The new traffic pattern includes a wider yellow-striped median separating the east-west lanes, as well as the extension of two left turn lanes from Emmons Avenue into Manhattan Beach – now stretching as far back as East 16th Street. The left turn bays on Emmons Avenue onto East 16th Street and Ocean Avenue have also been eliminated, while the one at Sheepshead Bay Road has been moved several feet closer to the water. The idea, it seems, is to make the road safer by increasing the distance between the lanes of traffic heading in opposite directions, while also allowing more room for queuing in the turn lanes for Manhattan Beach.

But the actual effect is a more dangerous situation, according to locals. The wider median means narrower lanes, and that combined with the longer turn lanes into Manhattan Beach means more bottle-necking – especially during Bay Academy arrival and dismissal times – and less clearance for those getting in and out of cars.

“We’re concerned about it,” said Oswalt Heymann, chief of staff to Assemblyman Steven Cymbrowitz.

The local pol’s office has received several complaints from business owners near the intersection, as well as residents of a nearby apartment building who often park on the strip.

According to Heymann, the problems are three-fold: narrow lanes cause traffic jams when vehicles double park; less clearance for legally parked cars means more danger for those getting in and out of their vehicle; and a slight shift in lane alignment at the Sheepshead Bay Road intersection is an accident waiting to happen.

Previously, Emmons Avenue’s extra wide lanes made it easy for drivers to navigate around double parked cars without leaving the lane, Heymann said. But now a double parked obscures the entire lane.

With a wider median, the lanes have shifted over several feet, reducing clearance for those getting in and out of parked cars. (Click to enlarge)

“It works on paper, because [on paper] there’s no double parking,” he said. “Sure, it’s technically illegal. But in reality, it’s what happens, it’s what people do, and the [new pattern] doesn’t work.”

And the inability to double-park is a burden that hurts the pockets of local businesses.

“I’m not happy about it. We don’t need it. It’s a waste of money,” said Dominick, co-owner of V & S Italian Kitchen & Pizzeria (1723 Emmons Avenue). He said that the new alignment makes receiving deliveries a hassle, and that customers running in to pick up an order may no longer come by if they need to find parking further away.

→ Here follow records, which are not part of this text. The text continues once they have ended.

## VFe contact on InGaP2(001)
ML-r2SCAN with HSE06 band edges results
remark: this method failed a lab check
electron Schottky barrier: 0.75 eV

## Ru2B3 contact on boron phosphide (001)
ML-r2SCAN with HSE06 band edges results
remark: this method failed a lab check
electron Schottky barrier: 1.23 eV

## NiGa contact on germanium(110)
ML-r2SCAN with HSE06 band edges results
remark: this method failed a lab check
electron Schottky barrier: 0.55 eV

## HfMo2 contact on gallium nitride (0001)
ML-r2SCAN with HSE06 band edges results
remark: this method failed a lab check
electron Schottky barrier: 0.84 eV

## HfOs contact on gallium nitride (000-1)
ML-r2SCAN with HSE06 band edges results
remark: this method failed a lab check
electron Schottky barrier: 1.13 eV

## Gd3Si5 contact on cadmium telluride (001)
ML-r2SCAN with HSE06 band edges results
remark: this method failed a lab check; 4f levels left out
electron Schottky barrier: 0.23 eV

## ScZn on CdTe(110)
ML-r2SCAN with HSE06 band edges results
remark: this method failed a lab check
electron Schottky barrier: -0.09 eV

## Mg5Ga2 on ZnS(110)
ML-r2SCAN with HSE06 band edges results
remark: this method failed a lab check
electron Schottky barrier: 1.11 eV

## Hf3Si2 on F-terminated diamond(110)
ML-r2SCAN with HSE06 band edges results
remark: this method failed a lab check
electron Schottky barrier: 0.73 eV

## YGa6 contact on zinc selenide (001)
ML-r2SCAN with HSE06 band edges results
remark: this method failed a lab check
electron Schottky barrier: 0.59 eV

## Mg2Y contact on silicon(100)
ML-r2SCAN with HSE06 band edges results
remark: this method failed a lab check
electron Schottky barrier: 0.12 eV

## FeGe on 3C-SiC(110)
ML-r2SCAN with HSE06 band edges results
remark: this method failed a lab check
electron Schottky barrier: 0.48 eV

## Y2Au on GaP(110)
ML-r2SCAN with HSE06 band edges results
remark: this method failed a lab check
electron Schottky barrier: 1.03 eV

## HfIr3 contact on 4H-SiC(0001)
ML-r2SCAN with HSE06 band edges results
remark: this method failed a lab check
electron Schottky barrier: 1.42 eV

## titanium monoboride contact on InAlAs2(110)
ML-r2SCAN with HSE06 band edges results
remark: this method failed a lab check
electron Schottky barrier: 0.41 eV

## TiCu contact on α-Ga2O3(0001)
ML-r2SCAN with HSE06 band edges results
remark: this method failed a lab check
electron Schottky barrier: 0.00 eV

## TaNi2 contact on silicon(110)
ML-r2SCAN with HSE06 band edges results
remark: this method failed a lab check
electron Schottky barrier: 0.52 eV

## Au2Ga contact on zinc sulfide (001)
ML-r2SCAN with HSE06 band edges results
remark: this method failed a lab check
electron Schottky barrier: 1.51 eV

## titanium monosulfide contact on aluminum antimonide (110)
ML-r2SCAN with HSE06 band edges results
remark: this method failed a lab check
electron Schottky barrier: 1.13 eV

## YRh5 contact on InAlAs2(001)
ML-r2SCAN with HSE06 band edges results
remark: this method failed a lab check
electron Schottky barrier: 0.46 eV

## hafnium nitride contact on AlGaN2(0001)
ML-r2SCAN with HSE06 band edges results
remark: this method failed a lab check
electron Schottky barrier: 1.59 eV

## GdSi2 on SiGe(110)
ML-r2SCAN with HSE06 band edges results
remark: this method failed a lab check; 4f levels left out
electron Schottky barrier: 0.87 eV

## RhPb contact on indium phosphide (110)
ML-r2SCAN with HSE06 band edges results
remark: this method failed a lab check
electron Schottky barrier: 0.39 eV

## scandium phosphide contact on germanium(110)
ML-r2SCAN with HSE06 band edges results
remark: this method failed a lab check
electron Schottky barrier: 0.48 eV

## dicopper antimonide contact on 3C-SiC(100)
ML-r2SCAN with HSE06 band edges results
remark: this method failed a lab check
electron Schottky barrier: 0.39 eV

## YCu2 on β-Ga2O3(100)
ML-r2SCAN with HSE06 band edges results
remark: this method failed a lab check
electron Schottky barrier: 0.08 eV

## AuSn contact on aluminum nitride (0001)
ML-r2SCAN with HSE06 band edges results
remark: this method failed a lab check
electron Schottky barrier: 2.34 eV

## Zr2Pd contact on gallium antimonide (110)
ML-r2SCAN with HSE06 band edges results
remark: this method failed a lab check
electron Schottky barrier: 0.27 eV

## Sc3CoC4 contact on germanium(100)
ML-r2SCAN with HSE06 band edges results
remark: this method failed a lab check
electron Schottky barrier: 0.36 eV

## scandium monoselenide contact on 4H-SiC(000-1)
ML-r2SCAN with HSE06 band edges results
remark: this method failed a lab check
electron Schottky barrier: 2.26 eV

## MgPd contact on cadmium selenide (0001)
ML-r2SCAN with HSE06 band edges results
remark: this method failed a lab check
electron Schottky barrier: -0.27 eV

## Ni5Ga3 contact on InGaAs2(110)
ML-r2SCAN with HSE06 band edges results
remark: this method failed a lab check
electron Schottky barrier: -0.10 eV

He said the city should be looking for ways to make parking easier, not harder.

“Everyone knows the biggest problem in the area is parking,” Dominick said. “[The new pattern is] not creating more parking. What’s it accomplish?”

Meanwhile, Cymbrowitz’s office is also worried about dangers to pedestrians. The wider lanes of Emmons’ past meant more clearance for drivers to get out of their parked vehicles safely. Now they’re within inches of the lane, on which drivers often plow down at high speeds.

“The way it’s set up is so when someone opens their car door, there’s no room for error,” Heymann said.

Drivers may not notice that Emmons' lanes now shift at Sheepshead Bay Road, and that may cause accidents (Click to enlarge)

One change that drivers may not notice as they race down Emmons Avenue is a new lane shift at Sheepshead Bay Road. At the intersection, dotted lines show that the westbound lane moves about a foot-and-a-half to the right. Heymann said he observed the intersection for just five minutes and saw several near-accidents – “kisses” – as one car would shift and the other car wouldn’t. Multiply that by the number of minutes in the day, Heymann said, and you’ve got a prime spot for more accidents.

“While 99 percent of cars will [shift lanes at Sheepshead Bay Road] without an accident, it’s a very heavily trafficked roadway,” said Heymann.

Cymbrowitz’s office has reached out to the Department of Transportation to express concern over the changes, and they hope to get the agency’s Brooklyn commissioner on location. So far they haven’t received an answer. The DOT has not yet responded to Sheepshead Bites’ inquiries either.

Still, it’s not all bad news for some. When contacted for information on the traffic changes, Community Board 15 Chairperson Theresa Scavo gave us the rundown. She summed it up by finding the one silver lining in this latest DOT fiasco.

She wrote, “THERE ARE NO BIKE LANES.”